I get that every friendship and every relationship is different. I get that there are DEFINITELY people out there that are actually crazy and needy and overreact and get worried about things that are legitimately no big deal. But, I’m going to go ahead and assume that the VAST MAJORITY of times the situation I described above pans out IRL, the “crazy” person isn’t actually crazy. And the hot-and-cold person isn’t actually “bipolar.” What’s actually happening is very simple: the hot-and-cold person just doesn’t really care about the other person; they care about themselves. They’re selfish in the friendship or the relationship—they want everything on their terms, on their schedule, when they’re in the mood to “be there.”

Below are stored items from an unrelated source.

Relaxed crystal structures

CsHgCl3 (P3121), relaxed in r2SCAN+rVV10:
{"group": "P3_121", "cell": {"a": 7.587, "c": 9.27}, "sites": [["Cs", "3b", 0.3136, 0, "5/6"], ["Hg", "3a", 0.3323, 0, "1/3"], ["Cl", "3b", 0.8023, 0, "5/6"], ["Cl", "6c", 0.2264, 0.7228, 0.5035]]}

TlHgCl3 (Pnma), relaxed in r2SCAN+rVV10:
{"group": "Pnma", "cell": {"a": 7.834, "b": 10.851, "c": 6.541}, "sites": [["Tl", "4c", 0.108, 0.25, 0.96], ["Hg", "4b", 0, 0, 0.5], ["Cl", "4c", 0.5033, 0.25, 0.0794], ["Cl", "8d", 0.3363, 0.0375, 0.6889]]}

TlHgCl3 (P3121), relaxed in r2SCAN+rVV10:
{"group": "P3_121", "cell": {"a": 7.341, "c": 9.15}, "sites": [["Tl", "3a", 0.3165, 0, "1/3"], ["Hg", "3b", 0.3372, 0, "5/6"], ["Cl", "3a", 0.748, 0, "1/3"], ["Cl", "6c", 0.2363, 0.5114, 0.37]]}

AgHgCl3 (R3c), relaxed in r2SCAN+rVV10:
{"group": "R3c", "cell": {"a": 6.854, "c": 17.711}, "sites": [["Ag", "6a", 0, 0, 0.3], ["Hg", "6a", 0, 0, 0.0167], ["Cl", "18b", 0.0333, 0.3582, 0.078]]}

AgPbCl3 (R3c), relaxed in r2SCAN+rVV10:
{"group": "R3c", "cell": {"a": 7.224, "c": 17.971}, "sites": [["Ag", "6a", 0, 0, 0.31], ["Pb", "6a", 0, 0, 0.023], ["Cl", "18b", 0.0244, 0.3886, 0.0831]]}

Relaxed structures from a DFT study of interstitial Au in Si3N4 (P31c)

They can include metastable forms and reference structures, such as a clean host or a free molecule. Learned potentials proposed many of the starting structures, and made any amorphous part.

A periodic cell (AuN48Si36, charge -3), relaxed in r2SCAN:
85
Lattice="3.8763 -6.7139 5.6197 -7.7525 0 5.6197 -3.8763 -6.7139 -5.6197" pbc="T T T"
N -3.895 -6.725 -3.942
N -2.737 -8.876 -2.597
N -6.374 -6.659 -2.603
N -2.625 -4.635 -2.571
N -1.142 -2.671 -1.256
N -5.051 -9.342 -1.242
N -8.715 -6.469 -1.187
N -1.029 -6.422 -1.241
Si -5.542 -6.152 -1.174
N -5.574 -4.408 -1.222
Si -3.581 -8.438 -1.146
N -3.899 -6.721 -1.142
Si -2.576 -5.61 -1.137
N -2.038 -11.067 -0.992
N -0.054 -8.969 -0.06
Si -5.217 -3.261 0.018
Si -2.298 -2.881 0.024
Si -1.453 -9.989 0.143
Si -6.174 -9.685 0.059
Si -7.948 -7.318 0.058
Si -0.255 -7.267 0.077
N -6.323 -6.746 0.247
N -2.667 -4.579 0.238
N -2.64 -8.738 0.27
N -5.383 -9.022 1.486
N -8.823 -6.998 1.548
N -5.02 -4.076 1.539
N -1.151 -10.804 1.648
Si -10.349 -7.87 1.648
Si -5.471 -7.304 1.642
N -1.072 -6.953 1.576
N -1.695 -2.324 1.564
Si -1.668 -0.56 1.626
Si 0.294 -11.748 1.669
Si -2.575 -7.793 1.702
N -3.876 -6.672 1.693
Si -3.545 -4.986 1.689
N -3.847 -11.138 2.536
N -7.755 -4.504 2.495
N 0.022 -4.498 2.571
Si -4.223 -12.801 2.826
Si -5.304 -10.184 2.825
Si -7.978 -6.192 2.832
Si -6.189 -3.826 2.782
Si -9.102 -3.474 2.833
Si -1.306 -3.459 2.85
Si -2.307 -10.524 2.882
Si -0.234 -6.159 2.872
Si 1.718 -3.917 2.868
N -6.188 -11.697 2.974
Au -7.722 -9.301 2.985
N 1.346 -6.824 3.048
N -6.321 -6.701 3.023
N -6.551 -2.152 3.026
N -2.646 -8.822 3.08
N -2.623 -4.597 3.074
Si 2.35 -5.993 4.267
N -5.559 -4.415 4.267
N -5.038 -9.368 4.395
N -1.053 -6.418 4.391
Si -6.37 -12.408 4.519
Si -3.576 -8.419 4.489
N -3.89 -6.722 4.483
Si -5.511 -6.139 4.472
Si -7.443 -1.719 4.458
Si -2.575 -5.568 4.561
N 0.008 -8.959 5.303
N -3.865 -2.276 5.366
Si -0.168 -7.25 5.626
Si -5.246 -3.311 5.572
Si -6.207 -9.632 5.66
N -6.576 -11.32 5.845
N -6.349 -6.805 5.819
N 1.482 -6.772 5.773
N -6.493 -2.11 5.819
N -2.637 -8.848 5.86
N -2.717 -4.599 5.934
N -5.326 -4.309 6.906
N -5.56 -9.086 7.178
N -1.002 -7.069 7.156
Si -2.574 -7.815 7.266
Si -5.539 -7.343 7.277
N -3.93 -6.788 7.284
Si -3.902 -5.029 7.691
N -3.839 -6.759 10.15

A periodic cell (AuN48Si36, charge -5), relaxed in r2SCAN:
85
Lattice="3.8763 -6.7139 5.6197 -7.7525 0 5.6197 -3.8763 -6.7139 -5.6197" pbc="T T T"
N -4.054 -6.768 -4.202
Si -3.372 -5.183 -3.893
N -3.108 -8.922 -2.746
N -6.356 -6.723 -2.639
N -2.871 -4.193 -2.478
Si -2.468 -5.651 -1.442
N -1.69 -11.131 -1.286
N -5.111 -9.347 -1.253
N -8.75 -6.387 -1.272
N -5.643 -4.442 -1.289
N -1.222 -2.519 -1.305
Si -3.645 -8.41 -1.207
N -3.892 -6.71 -1.201
Si -5.526 -6.197 -1.196
N -0.832 -6.235 -1.124
Si -2.354 -2.952 -0.067
Si -1.329 -10.033 0.025
Si -6.265 -9.549 0.003
Si -0.164 -7.222 0.025
Si -5.242 -3.331 -0.027
N -2.613 -8.834 0.148
N -6.28 -6.857 0.149
N -2.686 -4.626 0.131
Si -8.184 -7.205 0.352
N -1.155 -10.875 1.514
N -5.483 -9.038 1.505
Si -10.267 -7.719 1.54
N -5.034 -4.12 1.511
N -1.813 -2.355 1.486
Si -2.536 -7.861 1.594
Si -5.48 -7.27 1.594
N -0.987 -7.08 1.568
N -3.82 -6.73 1.612
Si -3.51 -5.022 1.576
Si -1.709 -0.62 1.567
N -3.882 -11.214 2.457
N -9.838 -6.266 2.489
N 0.029 -4.538 2.508
N -7.803 -4.426 2.523
Si -8.063 -6.216 2.632
Si -4.106 -12.905 2.832
Si -2.286 -10.587 2.759
Si -5.224 -10.177 2.778
Au -8.089 -8.744 2.796
Si -0.203 -6.192 2.812
Si -6.209 -3.88 2.799
Si 1.605 -3.756 2.773
Si -9.162 -3.388 2.831
Si -1.239 -3.385 2.774
N -6.507 -11.343 2.995
N -2.669 -8.882 2.99
N 1.443 -6.729 3.009
N -6.202 -6.567 2.964
N -2.581 -4.601 2.975
N -6.525 -2.16 3.019
N -5.027 -9.357 4.323
N -1.044 -6.428 4.326
N -5.504 -4.407 4.304
Si -3.55 -8.429 4.419
N -3.832 -6.725 4.446
Si 2.256 -6.158 4.441
Si -5.47 -6.123 4.41
Si -2.551 -5.563 4.405
Si -6.402 -12.347 4.46
Si -7.445 -1.749 4.458
N -0.054 -8.976 5.271
N -7.722 -8.958 5.437
N -3.965 -2.225 5.383
Si -6.151 -9.631 5.644
Si -0.267 -7.301 5.593
Si -5.299 -3.299 5.619
N -6.52 -11.303 5.822
N -2.635 -8.857 5.814
N -6.248 -6.774 5.81
N 1.338 -6.749 5.775
N -2.668 -4.574 5.812
N -6.704 -2.373 5.825
N -5.481 -9.007 7.116
N -1.034 -7.049 7.142
N -5.122 -4.312 7.057
Si -5.462 -7.294 7.24
N -3.833 -6.744 7.244
Si -3.567 -5.044 7.22
Si -2.549 -7.882 7.258
N -3.861 -6.736 10.011

Relaxed crystal structures

Na7LiO4 (Pm), relaxed in r2SCAN:
{"group": "Pm", "cell": {"a": 5.954, "b": 3.608, "c": 6.786, "beta": 91.8}, "sites": [["Li", "1a", 0.86, 0, 0.07], ["Na", "1b", 0.6444, 0.5, 0.5826], ["Na", "1b", 0.1322, 0.5, 0.9191], ["Na", "1a", 0.3429, 0, 0.4143], ["Na", "1a", 0.4758, 0, 0.851], ["Na", "1b", 0.0044, 0.5, 0.3052], ["Na", "1b", 0.5301, 0.5, 0.1792], ["Na", "1a", 0.991, 0, 0.652], ["O", "1a", 0.2043, 0, 0.1024], ["O", "1b", 0.2504, 0.5, 0.6022], ["O", "1b", 0.7525, 0.5, 0.9149], ["O", "1a", 0.7348, 0, 0.3718]]}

Hot mode can be convincing. Ridiculously convincing. But people that care about you don’t have “modes.” Period. They just…care about you. All the time. They’re there, even when they don’t necessarily want to be. Someone who cares about you might not enjoy listening to you vent, or want to try out some new weirdo activity that you’re into, or, idk, wake up really early one day to drive you to the airport or something, but they’ll do it anyways precisely because they care about you, and because it makes them happy to see you happy.

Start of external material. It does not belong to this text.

Relaxed structures: GdInN2

Biaxial strain was applied to GdInN2 in the (0001) plane. Positive strain is tensile. Indices refer to the conventional cell of the ordered crystal (R-3m). On the cubic axes of the simpler crystal in which In and Gd aren't told apart, (0001) is of the type {111}. The atoms and the rest of the lattice relaxed, so that the only stress is the imposed one.

GdInN2 (R-3m), +1% biaxial strain in the (0001) plane, spin-polarized, relaxed in PBE (VASP):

Don’t get me wrong, people that genuinely care about you might have cold moments (no one is perfect), but there’s no “cycles” going on. Their cold moments are just what they sound like — moments — one-off instances. And usually there’s a good reason for these moments. Not baloney excuses.
So, what to do now?
If you currently have a hot-and-cold person in your life, here’s my advice:
- Come to acceptance with the fact that this person does not care about you. Maybe you have a unique situation and they do actually really care about you…but idk–sounds pretty suspect to me. Put simply, if you have to ask yourself if someone cares about you (especially on the regular), they probably DON’T.
- When you experience cold mode, don’t even waste your time getting mad or going crazy on this person. Nothing that you do or say will change them.
- If you rightfully do go crazy on this person, stand your ground and don’t apologize post-smooth-talk, because frankly, that’s disrespecting yourself.
- If this person is a significant other, I’d honestly suggest moving on. Even if it’s just a fling, I don’t think it’s worth it (unless you’re one of those people who has the rare ability to remain completely uninvested, but I don’t know if those people actually exist).
- If this person is a friend, asses the positivity-to-negativity ratio of the friendship (check out my “How to Deal With Shitty Friends” post) and move forward with the steps listed there.
- Make a list (mental or physical) of all the people in your life that are consistently there for you and never make you feel annoying or needy or crazy. Hold their treatment towards you as a standard for how you want to be treated by others.
- Be more open-minded about genuinely caring people. This is something I’m actually trying to work on right now. Idk if this is just me, but hot-and-cold people always seem more desirable and exciting at first. It can be fun to be kept on your toes, and totally gratifying to feel like an exception when hot-and-cold people do give you attention. But these things get old, especially as you get older. People that are genuinely caring might not seem as exciting or desirable at first, but if you dig a little deeper, you might be surprised by what you find, or what you actually want in your life.
I hope this helped someone! I have been prioritizing a few other side projects during my free time lately, but I’m hoping to squeeze in some more blog posts in the coming weeks. I hope you enjoyed this one.